I am afraid I found myself somewhat nonplussed by Franz Schmidt’s Second Symphony. I certainly do not begrudge it a first Proms performance, and, insofar as I could tell from a first hearing, Bychkov and the VPO gave an excellent account of it. However, for the most part, it seemed to me over-extended for the material, which in itself did not grab me as it clearly did many others. Perhaps the fault was mine; I shall give it another try, especially since many people whose judgement I respect, not least Bychkov, think very highly of it. (He describes it as ‘magnificent’.) I was a little at sea with respect to how the first movement hung together, not least with an odd intrusion from what sounded like the world of Eric Coates.

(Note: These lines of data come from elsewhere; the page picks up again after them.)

Calculated properties

| formula | functional | interface energy E$_{int}$ [J/m^2] |
|---|---|---|
| Au/Ge(110) contact | r2SCAN | 0.590 |
| SrGe/Ge(111) contact | r2SCAN | 0.344 |
| HfSi/SiGe(110) contact | r2SCAN | 1.41 |
| Sr/GaAs(001) contact | r2SCAN | -2.94 |
| LaSi/BP(001) contact | r2SCAN | 0.363 |
| NbGe$_{2}$/Ge(001) contact | r2SCAN | 1.09 |
| Tl/SiGe(110) contact | r2SCAN | 0.849 |
| Y$_{3}$Si$_{5}$/CdS(0001) contact | r2SCAN | -1.61 |
| NiGe on BeTe(110) | r2SCAN | 1.39 |
| NiGe/AlSb(110) contact | r2SCAN | 0.793 |
| TiN/InAlP$_{2}$(110) contact | r2SCAN | 1.70 |
| Au/AlSb(110) contact | r2SCAN | -0.0995 |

[r2SCAN on r2SCAN+rVV10 geometries] clean Si-Co-Si trilayer-terminated CoSi2(111), C atom (in C6H18N3Si; bonded to 3 H and N; one of 6 alike) of reacted SiH(NMe2)3 (split into C6H18N3Si (on Co and Si) and H (on Co)), surface coverage 0.91 nm⁻² (remark: other products may be lower): atoms-in-molecules (AIM) charge on C in the ground state = 0.32 e, Q_Bader of C (final state, incl. core-hole charge) = -0.82 e, core-hole-induced increase in the adsorbate's Bader electron count (overestimates CT) = 0.49, range of initial-state C 1s core-level shifts among like atoms (max − min) = 0.55 eV
[r2SCAN on r2SCAN+rVV10 geometries] Ir(111), with a quarter layer of O in fcc hollows (2×2), C atom (in C6H19N3Si; bonded to 3 H and N; one of 6 alike) of reacted SiH(NMe2)3 (rearranged), coverage 0.98 per nm² (remark: other products may be lower): atoms-in-molecules (AIM) charge on C in the ground state = 0.25 e, Q_Bader of C (final state, incl. core-hole charge) = -0.80 e, core-hole-induced increase in the adsorbate's Bader electron count (overestimates CT) = 0.43, range of initial-state C 1s core-level shifts among like atoms (max − min) = 0.77 eV
[r2SCAN on r2SCAN+rVV10 geometries] clean Mo(110) surface, C atom (in C8H10O2Ru; bonded to 2 H, C and Ru; one of 2 alike) of reacted tricarbonyl(2,3-dimethylbutadiene)ruthenium (split into C8H10O2Ru (on Mo) and CO (on Mo)), surface coverage 0.89 nm⁻² (remark: other products may be lower): atoms-in-molecules (AIM) charge on C in the ground state = -0.24 e, Q_Bader of C (final state, incl. core-hole charge) = -1.22 e, core-hole-induced increase in the adsorbate's Bader electron count (overestimates CT) = 0.77
[r2SCAN on r2SCAN+rVV10 geometries] clean Co(0001) surface, C atom (in C6H6N; bonded to H and 2 C, and to Co of the surface; one of 2 alike) of the adsorbed product of the step aniline → NHPh* + H* (aniline dissociates at a bond to H), surface coverage 1.19 nm⁻² (remark: the product may have lower forms): atoms-in-molecules (AIM) charge on C in the ground state = -0.10 e, Q_Bader of C (final state, incl. core-hole charge) = -1.28 e, core-hole-induced increase in the adsorbate's Bader electron count (overestimates CT) = 0.88
[r2SCAN on r2SCAN+rVV10 geometries] bare Si0.5Ge0.5(100) slab with surface dimers buckled in a p(2 × 2) pattern, C atom (in CH3; bonded to 3 H, and to Si of the surface) of reacted AlMe3 (split into C2H6Al (on Ge and Si) and CH3 (on Si)), surface coverage 0.82 nm⁻² (remark: one random arrangement of the alloy; other products may be lower): atoms-in-molecules (AIM) charge on C in the ground state = -0.69 e, Q_Bader of C (final state, incl. core-hole charge) = -1.39 e, core-hole-induced increase in the adsorbate's Bader electron count (overestimates CT) = 0.25
[r2SCAN on r2SCAN+rVV10 geometries] pristine α-Al2O3(0001), C atom (bonded to 3 H and Ga; C-Ga 1.99 Å) of intact adsorbed GaMe3, surface coverage 0.73 nm⁻² (remark: at best metastable, as a reacted form is lower): atoms-in-molecules (AIM) charge on C in the ground state = -0.44 e, Q_Bader of C (final state, incl. core-hole charge) = -1.23 e, core-hole-induced increase in the adsorbate's Bader electron count (overestimates CT) = 0.14
[r2SCAN on r2SCAN+rVV10 geometries] α-cristobalite SiO2(101) with 4.9 single silanols per nm², C atom (in C9H24N3Zr; bonded to 3 H and N; 3.3 Å above the adsorbate-free surface's top heavy atom) of the adsorbed product of the step O-H* + Zr(NEtMe)4 → O-Zr(NEtMe)3* + HNEtMe, coverage 0.61 per nm² (remark: the product may have lower forms): atoms-in-molecules (AIM) charge on C in the ground state = 0.37 e, Q_Bader of C (final state, incl. core-hole charge) = -0.76 e, core-hole-induced increase in the adsorbate's Bader electron count (overestimates CT) = 0.10
[r2SCAN on r2SCAN+rVV10 geometries] bare (100)-oriented silicon surface with asymmetric dimers in a primitive (2×2) pattern, C atom (in C2H5S; bonded to 2 H, C and S) of reacted EtSH (split into C2H5S (on Si) and H (on Si)), surface coverage 0.85 nm⁻² (remark: other products may be lower): atoms-in-molecules (AIM) charge on C in the ground state = -0.06 e, Q_Bader of C (final state, incl. core-hole charge) = -1.06 e, core-hole-induced increase in the adsorbate's Bader electron count (overestimates CT) = 0.25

There were some attractive Straussian sounds in the orchestra. Bychkov likened them to Daphne, which, independently, I had thought too; however, Schmidt’s symphony (1911-13) came first. To my ears, the orchestra veered between ravishing and slightly patchy, but I think that might have been an oddity of the acoustic. (It is so difficult to tell in the Albert Hall.) The strange ending: well, perhaps Schmidt fans can explain to me its peremptory nature. The second movement, a theme and variations, offered the VPO woodwind ample opportunity, definitely taken, to excel. It seemed to me more successful, if undeniably conservative, even reactionary. The strings too seemed quite at home in what sounded like often treacherous yet always idiomatic writing. (Schmidt was a cellist.) However, the movement went on – and on. Again, I was not sure that I always understood where the third and final movement was going. Sometimes, as indeed earlier, I was put in mind of a slight caricature of Max Reger. Conductor and orchestra clearly relished what they were playing, though. As I said, the problem may well have been mine and I shall try again.

 
As an encore, which, somehow I guessed, perhaps with the following night’s Prom at the back of my mind, we heard ‘Nimrod’. I am afraid it made me wish we had heard the Enigma Variations or an Elgar Symphony instead. Here the VPO sounded at its most golden; Bychkov directed its progress subtly, allowing the music, as the cliché has it, to ‘speak for itself’, which generally takes a great deal of understanding as well as self-control. Maybe I should have been better off with the Elgar Prom after all.